I GOT one from the man who gives me root canal.
Private dental plans have their plusses it seems. Santa Floss is the message that greets me when I open the fancy envelope. May all your Christmasses be white.
A card like this, which has seen no ink, would normally be filed under 'recycle' the day it arrives. This year, it's making up the numbers.
I've either been de-friended en masse in the space of 12 months or the Christmas card is being slowly written off, some 170 years after the first one was sent in England.
It's clear that many people now see Christmas cards as an expensive luxury that's just plain bad for the planet. With rising prices for postage and the items themselves, it's not hard to see why.
However, despite anectdotal evidence seemingly telling a different Christmas story, the department store Debenhams is claiming a 30% rise in card sales this year.
The first 1000 cards were designed by artist John Horsley in 1843, who was commissioned by Sir Henry Cole, a wealthy businessman of the time. He was trying to encourage ordinary people, not just the affluent, to use the new Public Post.
If the recipients were planning to indulge in the festive excess without a thought for those worse off, they were out of luck.
The card had three panels. While the centre panel showed a family tucking into a Christmas feast, complete with a wine guzzling child, the outer two panels showed people caring for the poor. An early charity Christmas card if you will.
I was facing a Christmas card sending quandry until I saw the pack on a shop stand.
There's no image on the front, just the words: Joy, love, peace, warmth, courage, kindness, tolerance and compassion. I'd struggle to add anything more meaningful inside.

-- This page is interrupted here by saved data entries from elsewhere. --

According to r²SCAN+SOC, Ti6Sc2N (P-3m1) has a volume of 17.2 Å³ per atom.
At the revTPSS level, Mo₄SSe₃Te₄ (Cm, #8) shows a calculated lowest direct band-gap energy E_dir of 1.024 eV.
At the vdW-DF2 level, La₃Mn₂N₃P₂ (I4/mmm, #139) shows a calculated electronic band gap of 0.00 eV.
According to DFT (LDA), MnFeNi₄Ga₂ (P4/mmm, #123) (remark: without LO-TO splitting) has a top zone-centre optical mode of 297 cm-1.
At the MACE-MPA-0 (machine-learned potential) level, Sc₄Mn₂Fe₂Si₃Ge (Pm, #6) (-3% (010) biaxial strain) (remark: doubtful: it relaxed to a cell whose proportions differ from the given one's by over 8%) shows a volume of 15.0 Å³ per atom.
At the rigid-ion Morse (force field) level, Zn₆TiO₈ (Fm-3m, #225) shows a longitudinal wave velocity of the polycrystalline aggregate of 6.548 km/s, a speed of sound (shear waves, polycrystal) of 3.740 km/s and a Debye temperature from elastic constants of 576.4 K.
According to DFT-HSE06, zircon-type scandium vanadate (I4₁/amd, #141) (under uniaxial strain of -2.4% in the [001] direction) has a volume of 11.6 Å³ per atom. In experiments on unstrained ScVO4 (I41/amd), the volume is 11.72 Å³/atom (diffraction).
According to DFT-HSE06, K2SI3Br3 (Fmm2) (+2.4% biaxial strain in the (001) plane) has a calculated lowest direct band-gap energy E_dir of 1.856 eV.
According to BEEF-vdW, Ni₁₀AlGaAs₂ (I4/mmm, #139) (remark: doubtful: the average over energy may be far from the value at the Fermi level itself, and can even change the other way) has an electronic density of states near the Fermi level (within about 0.4 eV) of 0.462 states/eV per atom.
According to MS1, InAl₅As₃P₃ (P3m1, #156) has a hole effective mass (harmonic mean over directions) of 0.297 m0.
At the RPA@r²SCAN level, Sc₃PtAu₂ (P4/mmm, #123) shows an E_form of -0.95 eV atom⁻¹.
At the TPSS level, TiIr (P4/mmm) (-0.8% uniaxial strain along [001]) shows a volume of 14.8 Å³ per atom. As measured, unstrained TiIr (P4/mmm) has a volume of 14.74 Å³/atom (diffraction).
According to DFT-HSE06, Na2UF8 (I4/mmm) (+1.2% biaxial strain in the (001) plane) has a calculated electronic band gap of 4.89 eV.
According to DFT-HSE06, Pb2Cd2SnSe5 (R-3m) (R-3m order with 25% unlike pairs) (remark: doubtful: it includes the strain energy of another functional's geometry) has a relative energy vs. the R-3m ordering with 0% heteroatomic pairs of 0.365 meV atom⁻¹.
According to DFT-PBEsol, TaPd₆Bi (P4/mmm, #123) has a single-crystal elastic constant C33 of 228.3 GPa, a single-crystal elastic constant C44 of 40.17 GPa, a Poisson's ratio (Voigt–Reuss–Hill average) of 0.366, a longitudinal wave velocity of the polycrystalline aggregate of 4.288 km/s, a speed of sound (shear waves, polycrystal) of 1.971 km/s and a Debye temperature from elastic constants of 262.6 K.
According to mBEEF, LaCoGe (P4/nmm) (-0.75% biaxial strain in the (001) plane) has a calculated electronic band gap of 0.00 eV.
At the DFT-PBEsol level, TiNbMo₅ (Fmm2, #42) (under uniaxial strain of +1% in the [010] direction) shows an electronic density of states near the Fermi level (within about 0.2 eV) of 0.813 states/eV per atom, a strain energy per atom of 1.134 meV atom⁻¹ and a σ (uniaxial, tension positive) of 2.445 GPa.
At the HSE06+BSE level, Ba₂N₆BrF (Pm, #6) shows a binding energy of the lowest Q = 0 exciton of 2.431 eV and a refractive index at 589 nm including excitonic effects of 1.863.
According to PET-OMat-S (machine-learned potential), TaVW₂C₃ (R3m, #160) has a volume of 11.3 Å³ per atom.
At the DFT-r2SCAN level, Au₃In₂ (Fddd, #70) shows an E_form of -0.15 eV atom⁻¹.
According to DFT-PBEsol, Ti₃Ni₃PtBi₄ (Cm, #8) (remark: doubtful: the gap is so narrow that the bands may be inverted) has a hole effective mass (harmonic mean over directions) of 0.727 m0.
According to rMS-RPBEl, Rb2TiF5 (P4/mmm) has a net magnetic moment μ of 0.12 μB per atom.
At the DFT-HSE06 level, NbIrCu₄ (F-43m, #216) shows a bulk elastic modulus of 210 GPa.
According to PET-OMAD-S (machine-learned potential), K₂In (P6/mmm, #191) has a single-crystal elastic constant C44 of 4.20 GPa, a Poisson's ratio (Voigt–Reuss–Hill average) of 0.259, a longitudinal wave velocity of the polycrystalline aggregate of 2.546 km/s, a speed of sound (shear waves, polycrystal) of 1.451 km/s and a Debye temperature from elastic constants of 142.5 K.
Simulation summary

An In atom (bonded to 4 O and 1 H; to 5 O without the defect; 1.98 Å from the defect) at interstitial H (charge -1; as H on metal; nearest metals Ga at 1.8 Å, In at 2.0 Å, In at 2.7 Å, In at 3.1 Å and In at 3.4 Å) in amorphous In-Ga-O with In:Ga = 1:1 was studied in LAK on r2SCAN geometries (remark: such values missed their lab check, which had only other elements; a learned potential made the glass; usually not the lowest form at this charge; includes a lasting rearrangement of the glass), where its quadrupole coupling C_Q of ¹¹⁵In equals -276 MHz. Within r2SCAN+rVV10, the band of the wag of SiH2 bonded to I and O (mixed with the bend of OH bonded to Si; one mode per cell) at the reacting site after the step O-H* + SiH2I2 → O-SiH2I* + HI on α-cristobalite SiO2(101) surface with 4.9 single silanol groups per nm² (in-plane cell area of 1.6 nm²) (remark: not checked against measurements; the product may have lower forms) is found to have an infrared intensity (per cell, field normal to the surface) of 42 km/mol. Within RPBE on rescaled r2SCAN geometries, H at a vacancy trap on the N sublattice of orthorhombic molybdenum mononitride (MoN) [Pnma, #62] (H adjacent to 6 Mo) (remark: not checked against measurements) is found to have a binding energy of interstitial H to the vacancy (positive if they attract, without zero-point energy) of 2.22 eV and a binding energy of interstitial H to the vacancy (positive if they attract, with zero-point energy from r2SCAN) of 2.34 eV. Within r2SCAN+rVV10, the reaction O-H* + ZnEt2 → O-ZnEt* + C2H6 (first ligand exchange) on monoclinic HfO2(001) ALD starting surface with 7.6 bridging hydroxyls (OH) per nm² (A = 1.06 nm² per surface cell) is found to have a Bader charge of the reacting O atom at the transition state of -1.30 e, a Bader charge of the reacting H atom at the transition state of 0.45 e, a Bader charge of the reacting Zn atom at the transition state of 1.02 e and a Bader charge of the reacting C atom at the transition state of -0.39 e. Within ωB97M-V/SMD//B3LYP-D4, the aqueous cleavage of the Si-N bond of Si(OSiH3)2(NH2)-NHSiH3 (a cluster model of silicon oxynitride) by HF2⁻ (3 further explicit waters, etchant at 1 mol/L, associative path) (remark: this method missed its lab check; probably overstates the barrier, as another protonated group would leave first; ωB97M-V's Si-N barriers are far below those from measured etch rates) is found to have a gas-phase electronic part of the Gibbs energy barrier at 25 °C of 16.2 kJ/mol, a continuum solvation part of the Gibbs energy barrier at 25 °C of 25.0 kJ/mol, a zero-point part of the Gibbs energy barrier at 25 °C of -1.5 kJ/mol, a thermal enthalpy part of the Gibbs energy barrier at 25 °C of -3.7 kJ/mol and an entropic (-TΔS) part of the Gibbs energy barrier at 25 °C of 7.9 kJ/mol. Within harmonic transition-state theory on optB88-vdW//rev-vdW-DF2, the reaction Al(EtCp)I2* → AlI2* + (EtCp)* on Al/Ir-terminated IrAl(110) (remark: the same calculation in rev-vdW-DF2 missed its lab check on barriers; the barrier may be too low, as DFT didn't follow the whole path; the barrier may be far too high, as the path may not begin at the reactant's lowest pose) is found to have a log10 of the forward rate constant in s⁻¹ (200 °C) of 3.4, a log10 of the forward rate constant in s⁻¹ (300 °C) of 5.1, a log10 of the forward rate constant in s⁻¹ (400 °C) of 6.3, a log10 of the backward rate constant in s⁻¹ (300 °C, per site at unit coverages) of 4.9 and a log10 of the reaction probability per collision from the gas (300 °C) of 0.0. Ta(NMe2)5 adsorbed on θ-TaN(0001), with a full layer of NH in the places of the next N (associative (non-dissociative) adsorption at 1.12 nm⁻²) was studied in r2SCAN+rVV10 (remark: not checked against measurements; an idealized termination), where its adsorption energy (negative if bound) equals -1.03 eV. MoF6 adsorbed on Mo(110) was studied in rev-vdW-DF2 (remark: this method missed its lab check; an adsorbed state has a lower form, perhaps behind a barrier), where its adsorption energy (negative if bound) equals -2.59 eV and its formation energy (against Mo(s), HF(g) and H2(g)) equals -4.03 eV.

Why am I reluctant to let this reassuring Christmas ritual go? Perhaps because it is one of the last tangible forms of written contact, in an increasingly virtual world. Who takes the time to read an e-card, that is marginally more heart-warming than spam.
Some have streamlined their card-giving to relatives and friends they don't see very often. Relationships divided by geography and time, but not me. For another year, I'll place a card on the desks of (most) of the work colleagues, I see almost every day. After another 12 months of office life with the petty squabbles and stresses it brings, it's a well intentioned thought, real at the time of writing.